Re: [PATCH 7/8] wbt: add general throttling mechanism

From: xiakaixu
Date: Wed Apr 27 2016 - 08:07:54 EST



> + return rwb && rwb->wb_normal != 0;
> +}
> +
> +/*
> + * Increment 'v', if 'v' is below 'below'. Returns true if we succeeded,
> + * false if 'v' + 1 would be bigger than 'below'.
> + */
> +static bool atomic_inc_below(atomic_t *v, int below)
> +{
> + int cur = atomic_read(v);
> +
> + for (;;) {
> + int old;
> +
> + if (cur >= below)
> + return false;
> + old = atomic_cmpxchg(v, cur, cur + 1);
> + if (old == cur)
> + break;
> + cur = old;
> + }
> +
> + return true;
> +}
> +
> +static void wb_timestamp(struct rq_wb *rwb, unsigned long *var)
> +{
> + if (rwb_enabled(rwb)) {
> + const unsigned long cur = jiffies;
> +
> + if (cur != *var)
> + *var = cur;
> + }
> +}
> +
> +void __wbt_done(struct rq_wb *rwb)
> +{
> + int inflight, limit = rwb->wb_normal;
> +
> + /*
> + * If the device does write back caching, drop further down
> + * before we wake people up.
> + */
> + if (rwb->wc && !atomic_read(&rwb->bdi->wb.dirty_sleeping))
> + limit = 0;
> + else
> + limit = rwb->wb_normal;
> +
> + /*
> + * Don't wake anyone up if we are above the normal limit.

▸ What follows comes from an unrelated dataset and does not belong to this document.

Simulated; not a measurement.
{"formula": "DyPd2Ga", "space_group": "Pnma", "property": "orbital make-up of the electronic states", "method": {"name": "r²SCAN, with Löwdin's projections of the states", "program": "our DFT code", "known_error": "In our tests on 61 crystals, our DFT code and VASP agreed within 0.05 eV on a centre and 1 point on a share nine times in ten, but another choice of orbitals often changes a share by 10 to 60% of itself, and typically moves a centre by 0.1 eV, or by 0.3 for an early metal's d and 0.7 for a metal's p."}, "notes": ["Our DFT code projects the states on free atoms' orbitals, made orthogonal by Löwdin's method, and our own script averages over energy, so counts and shares are approximate.", "A shell's centre is the mean energy of the middle 80% of its filled states, over all its element's atoms, and its marks are the means around their 10% and 90% points. Its count includes its share of the bonds, so a formally empty shell has one too.", "Energies are from the Fermi level, and states are counted down to −12 eV, or −17 for Dy 5d, Ga 4s and Ga 4p. A shell may have gaps between its marks, so its centre is a mean and needn't be a level. Weight in a distant band can pull a mark far out, and the centre too.", "Densities of states are of both spins, and are converged to about 5%, except beside narrow peaks and in dips. Those at the Fermi level are averaged over about 0.1 eV, so beside a steep edge they take in its tail.", "The rest of the states lies in shells that aren't named, such as most elements' outer s, or in no orbital, as between the atoms. Most metals' empty p shells aren't projected on, so their neighbours' counts and shares take in part of that weight.", "The d shell of Dy is wide enough to take in part of the neighbours' states, so its weight in the filled states and at the Fermi level can be too high.", "The remaining notes are on the crystal's structure and ground state.", "Dy is calculated as trivalent, with its 4f electrons held in the core, so their moment and levels are left out. Its PAW file is pslibrary's, regenerated with an added f projector that was set by agreement with VASP."], "values": {"filled_shells": {"Dy 5d": {"electrons_per_atom": 1.9, "centre_eV": -2.58, "lower_mark_eV": -6.0, "upper_mark_eV": -0.3}, "Pd 4d": {"electrons_per_atom": 9.3, "centre_eV": -3.3, "lower_mark_eV": -4.6, "upper_mark_eV": -2.0}, "Ga 4s": {"electrons_per_atom": 1.2, "centre_eV": -6.98, "lower_mark_eV": -8.4, "upper_mark_eV": -1.9}, "Ga 4p": {"electrons_per_atom": 2.3, "centre_eV": -2.94, "lower_mark_eV": -5.1, "upper_mark_eV": -0.4}}, "states_at_the_fermi_level_per_eV_per_atom": 0.54, "mean_states_per_eV_per_atom_in_ranges_from_the_fermi_level": {"−1.5 to 0 eV": 0.45, "−0.3 to 0 eV": 0.54, "0 to 0.3 eV": 0.46, "0 to 1.5 eV": 0.45}, "shares_at_the_fermi_level_percent": {"Dy 5d": 33, "Ga 4p": 30, "Pd 4d": 20, "Ga 4s": 3, "the rest": 14}, "states_at_the_fermi_level_per_eV_per_atom_of_its_element": {"Dy 5d": 0.71, "Pd 4d": 0.21, "Ga 4s": 0.069, "Ga 4p": 0.65}}, "structure": {"cell": {"a": 7.309, "b": 7.099, "c": 5.57}, "sites": [["Dy", "4c", 0.0294, 0.25, 0.1452], ["Pd", "8d", 0.1828, 0.0516, 0.5886], ["Ga", "4c", 0.3834, 0.25, 0.857]], "relaxed_in": "r²SCAN", "starting_structure": "a calculated one from the Materials Project"}, "ground_state": {"method": "r²SCAN", "program": "our DFT code", "energy_above_hull_meV_per_atom": 0, "magnetic_order_without_4f_moments": "none"}, "notes_on_the_results": {"notes": ["Within 1.5 eV of the Fermi level the density of states, per eV and atom and averaged over about 0.1 eV, is highest (0.59) at +1.45 eV. Within 1.5 eV of the Fermi level it is lowest (0.29) at +0.60 eV."]}, "run_times": {"this_property": ["Our DFT code, r²SCAN single point with density of states (16 atoms, 175 k-points, 1,080-point k-mesh for the density of states): 54 s on 16 vCPUs (AMD EPYC)."]}}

If
> + * throttling got disabled (limit == 0) with waiters, ensure
> + * that we wake them up.
> + */
> + inflight = atomic_dec_return(&rwb->inflight);
> + if (limit && inflight >= limit) {
> + if (!rwb->wb_max)
> + wake_up_all(&rwb->wait);
> + return;
> + }
> +
Hi Jens,

Just a little confused about this. The rwb->wb_max can't be 0 if the variable
'limit' does not equal to 0. So the if (!rwb->wb_max) branch maybe does not
make sense.


> + if (waitqueue_active(&rwb->wait)) {
> + int diff = limit - inflight;
> +
> + if (!inflight || diff >= rwb->wb_background / 2)
> + wake_up_nr(&rwb->wait, 1);
> + }
> +}
> +
> +/*
> + * Called on completion of a request. Note that it's also called when
> + * a request is merged, when the request gets freed.
> + */
> +void wbt_done(struct rq_wb *rwb, struct wb_issue_stat *stat)
> +{
> + if (!rwb)
> + return;
> +
> + if (!wbt_tracked(stat)) {
> + if (rwb->sync_cookie == stat) {
> + rwb->sync_issue = 0;
> + rwb->sync_cookie = NULL;
> + }
> +
> + wb_timestamp(rwb, &rwb->last_comp);
> + } else {
> + WARN_ON_ONCE(stat == rwb->sync_cookie);
> + __wbt_done(rwb);
> + wbt_clear_tracked(stat);
> + }
> +}
> +
> +static void calc_wb_limits(struct rq_wb *rwb)
> +{
> + unsigned int depth;
> +
> + if (!rwb->min_lat_nsec) {
> + rwb->wb_max = rwb->wb_normal = rwb->wb_background = 0;
> + return;
> + }
> +
> + depth = min_t(unsigned int, RWB_MAX_DEPTH, rwb->queue_depth);
> +
> + /*
> + * Reduce max depth by 50%, and re-calculate normal/bg based on that
> + */
> + rwb->wb_max = 1 + ((depth - 1) >> min(31U, rwb->scale_step));
> + rwb->wb_normal = (rwb->wb_max + 1) / 2;
> + rwb->wb_background = (rwb->wb_max + 3) / 4;
> +}
> +
> +static bool inline stat_sample_valid(struct blk_rq_stat *stat)
> +{
> + /*
> + * We need at least one read sample, and a minimum of
> + * RWB_MIN_WRITE_SAMPLES. We require some write samples to know
> + * that it's writes impacting us, and not just some sole read on
> + * a device that is in a lower power state.
> + */
> + return stat[0].nr_samples >= 1 &&
> + stat[1].nr_samples >= RWB_MIN_WRITE_SAMPLES;
> +}
> +